Prior to Guttenberg, books were scribed by hand, and religious texts were often richly illustrated and ornamented. These illuminated works sometimes took an entire lifetime of one scribe, and the finished books were reserved and locked away in protected libraries for safe-keeping. Today, Google has embarked upon digitally preserving many of these old manuscripts, a case of newer technology actually supporting the preservation of an older forms. Yet alongside these preservation efforts, one finds an unmistakable trend: printed books are losing their monetary value.
This became glaringly clear to me recently as my sister and I worked to find a home for the extensive library of books in my late mother’s apartment. My mother and her companion both loved books, and the walls of their apartment are lined with books. In their den, an entire 25-foot long wall is covered floor to ceiling with shelves filled with hardcover books about art, artists, archeology, religion, novels, and more. In the living room two large shelf units hold books in Greek, and French, and a collection of very old leather-covered books from the 19th Century.
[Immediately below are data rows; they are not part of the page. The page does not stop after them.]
DFT results

Formula, Symmetry, Case, lab value, Functional, Volume [Å³ per atom]
AlCoPd2, #156, at 2.5 GPa, -, PET-OMat-S (machine-learned potential), 13.8
ZnCd3Se4, #4, -, -, r2SCAN meta-GGA, 27.2
Hg3Mg2STe4, #8, -, -, PET-MAD-S 1.6 (machine-learned potential), 32.4
W2SeTe3, #156, -2.4% equibiaxial strain in (0001), -, PBE+D3(BJ), 22.2
ZnNi3, #221, -, -, r2SCAN+rVV10, 10.9
In2CO, #166, -0.8% axial strain in the [0001] direction, -, SevenNet-l3i5 (machine-learned potential), 13.9
HfSiC2, #186, +1.5% axial strain in the [11-20] direction, -, CHGNet 0.3.0 (machine-learned potential), 12.8
AgCoVO4, Pnma, -, -, PBE+U, 12.4
Ge2STe, #123, -, -, DFT (PBE), 23.8
InAg3O2, R-3m, -, -, PBE+D3(BJ), 19.0
HfAl2SrO6, #44, -, -, DFT (PBE), 10.6
TaGe2, #139, -, TaGe2 (P6222): volume 15.79 Å³/atom (diffraction), DFT (PBEsol), 15.9
Ti6Ni16Si7, Fm-3m, -, -, DFT (PBE), 12.0
PtMn3N, #166, at 4 GPa, PtMn3N (Pm-3m) at ambient pressure: volume 12.53 Å³/atom (diffraction), DFT (PBEsol), 10.6
zinc-blende CdO, -, -, CdO (Fm-3m): volume 12.95 Å³/atom (diffraction), DFT (PBEsol), 16.3
Nb2TaNa3O9, #65, -, -, DFT (PBEsol), 12.3
hcp Sn, P63/mmc, started as hcp, Sn (I41/amd): volume 27.05 Å³/atom (diffraction), DFT (PBEsol), 26.2
Ga4InSb5, #160, -2% equibiaxial strain in (0001), -, DFT (PBEsol), 28.9
Hf2SSe3, #164, "P-3m1 ordering, 12% unlike pairs", -, MACE-MPA-0+D3(BJ) (machine-learned potential), 23.2
gamma-TaNO, -, +0.8% axial strain in the [001] direction, unstrained TaNO (C2/m): volume 13.51 Å³/atom (diffraction), MACE-MPA-0 (machine-learned potential), 13.9
CaCoNiAs2, I-4m2, +1% biaxial strain in the (110) plane, -, DFT (PBEsol), 16.1
WRe3STe7, Pm, -, -, rev-vdW-DF2, 24.6
NiCoNb2Si2, #166, -, -, DFT (PBEsol), 15.1
Sn2PF, #31, -, -, rev-vdW-DF2, 24.0
Nb2HfCN2, #156, -1.5% equibiaxial strain in (0001), -, BLYP, 11.7
PtGe, F-43m, -, PtGe (Pnma): volume 16.14 Å³/atom (diffraction), DFT (PBEsol), 21.4
double perovskite TaLa2LiO6, -, +2% equibiaxial strain in (001), -, PET-MAD-S 1.6 (machine-learned potential), 13.1
BaAl2SnO6, P4/mmm, at 16 GPa, -, rigid-ion Morse (force field), 10.0
Au8S, #71, -, -, MACE-MPA-0 (machine-learned potential), 19.7
TiMg2SiO6, #146, -, -, PBE+U, 9.8
PbGeSi2O8, #6, -, -, PET-OMAD-S+D3(BJ) (machine-learned potential), 9.5
TaCo2Al, P4/mmm, -, -, DFT (PBE), 12.9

DFT (r2SCAN) run on YMoO3 (space group Pnma) finished: G-modulus = 72 GPa, Young's modulus of elasticity = 191 GPa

The bedrooms are filled with enormous tomes about Greece, the Etruscans, Paris, and ancient cultures.
We called rare book dealers and made appointments for them to come see the collection. Some simply said they were not interested. Others came by but selected only a few volumes here and there which they felt they might be able to sell. “Book collecting is over,” one of them announced to my sister. “An entire generation of book lovers is dying and all their books are being junked. Nobody is investing in old books anymore. I’m barely staying in business.” We tried libraries and museums, but none of them were interested. Same goes for schools; institutions don’t have space or staff to deal with more books. At a recent sale to benefit the New York public library, 300,000 volumes were sold for $3 or less; on its last day everything was priced at a buck.
Books are heavy, take up a space, and only work one reader at a time. Our current high-technology-oriented generation is not printed book-centric; they like information, tons of it in fact, but they like it in small pieces fed to them throughout the day. It is for this reason Facebook and Twitter have gained so much traction. Blame it on short-attention span, multi-tasking, ADD, speediness, whatever; the collecting of bound books has fallen by the wayside.
As a book lover I must admit to feeling great sadness about this trend. The thought of junking my mother’s collection of books depresses me, and I don’t know if I can bring myself to do that. We did find one book dealer who offers to buy books, but he pays a flat fee by the foot.
In the end, we might simply put the books in storage for a generation or two. Perhaps in 50 years printed books will be collectible again. I’m so sorry, mom.